A varnish is a clear coat applied over the top of an artwork. It has two main functions - to give an even sheen to the work, which will in turn help to bring out the full intensity and beauty of the pigments, and to protect it from several different areas of attack such as wear and tear and airborne grime and chemicals.
When selecting a varnish, one of the first questions that arises is that of the gloss level required. In general, good quality acrylics will have a similar sheen level across their colour range. However, the addition of water or many of the other mediums available to the artist, may change the gloss levels dramatically. One must determine the level of gloss that is required. Most gloss and matt varnishes of the same type may be mixed to obtain the desired sheen level.
All varnishes start out with a relatively high gloss level, some are not as glossy as others but by and large they can be considered to be gloss. Matt and satin varnishes have what are known as matting agents added to them to reduce their gloss levels.
The matting agents are extremely fine particles suspended in the varnish or may be a wax which tends to sit mainly on the surface of the varnish. Both defract (scatter) the light passing through which gives the matt appearance.

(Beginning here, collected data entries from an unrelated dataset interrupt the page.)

Simulation summary

Hf3SiO8 in I-42m, tetragonal by DFT-HSE06 => net moment 0.00 μB/atom
Rb2Ca6Si4O15 in P2/c, monoclinic by DFT-r2SCAN => shear modulus 58 GPa, Young's modulus 144 GPa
{"formula": "alpha-magnesium pyrovanadate", "sg": "#14", "case": "vanadium vacancy (Vac(V)), Wyckoff position 4e (0.36, 0.74, 0.03), at the chemical potential limit most favorable to the defect", "xc": "r²SCAN with HSE06 band edges", "remark": "further charges may be stable", "ΔE_f(q = -3) with the Fermi energy at the VBM [eV]": 15.99, "ΔE_f(q = -4) with the Fermi energy at the VBM [eV]": 21.14, "ΔE_f(q = -5) with the Fermi energy at the VBM [eV]": 25.19}
{"formula": "zinc-blende indium monophosphide", "sg": "#216", "case": "vacancy–N complex (V(In)–N(P))", "xc": "r2SCAN meta-GGA", "remark": "N_P–v_In(+3) can rearrange into a lower defect; the host may rearrange around N_P–v_In(+3); N_P–v_In can rearrange into a lower defect", "metastable E(3+/2+) - E_VBM [eV]": 0.25}
{"formula": "Al4SiC4", "sg": "#186", "case": "substitutional B on the Si site (B(Si))", "xc": "r²SCAN with HSE06 band edges", "remark": "further charges may be stable", "zero-phonon energy for electron capture at a centre of charge 0 [eV]": 1.46, "relaxation energy E_rel (electron capture, initial charge 0) [eV]": 0.63, "mean phonon energy of the q → q − 1 electron-capture transition with q = 0 [meV]": 65, "lower-bound estimate of the Huang–Rhys parameter S for electron trapping in charge state 0": 9.6, "classical barrier for electron capture by multiphonon emission at a center of charge 0 [eV]": 0.27, "emission peak energy for radiative electron capture in charge state 0 [eV]": 0.83}
{"formula": "monoclinic HfO2", "sg": "P21/c", "case": "Sc on Hf's site next to Zr on Hf's site", "xc": "r2SCAN meta-GGA", "binding energy E_b (Sc(Hf)[−] + Zr(Hf)[0] → (Sc(Hf)–Zr(Hf))[−], energy released on pairing) [eV]": 0.02}
{"formula": "WAl12 (110)", "sg": "#204", "case": "top layer a half layer of Al, then 2 Al and 2 Al", "xc": "r2SCAN meta-GGA", "surface formation energy [J m⁻²]": 1.18}
{"formula": "Ba2GeAs2", "sg": "#14", "xc": "r²SCAN+rVV10", "distance to the convex hull [meV atom⁻¹]": 0.0, "atomization energy per atom [eV per atom]": 4.04, "mass per unit volume [g/cm3]": 5.29}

The matting agents which are suspended in the varnish tend to have a longer lifespan and do not catch dust and dirt nearly as readily as the wax versions. The wax matting agents tend to mark very easily, however, some artists prefer the soft and subtle reflection of light off this finish. (It is possible to use a very light coverage of wax applied over solvent-based varnishes, once they are dry, to achieve this same effect).
If the artist wishes to apply many coats of a varnish (in excess of 5 coats) and requires a matt finish, it would be advisable to use gloss for all but the last few coats. Too many coats of the matt varnish may give a cloudy appearance. This cloudy appearance is the concentration of the invisible matting agent starting to increase to the point of becoming visible!
It is advisable to stir matt and satin varnishes before use to evenly distribute the matting agent so it does not form a concentrate in the bottom part of the container.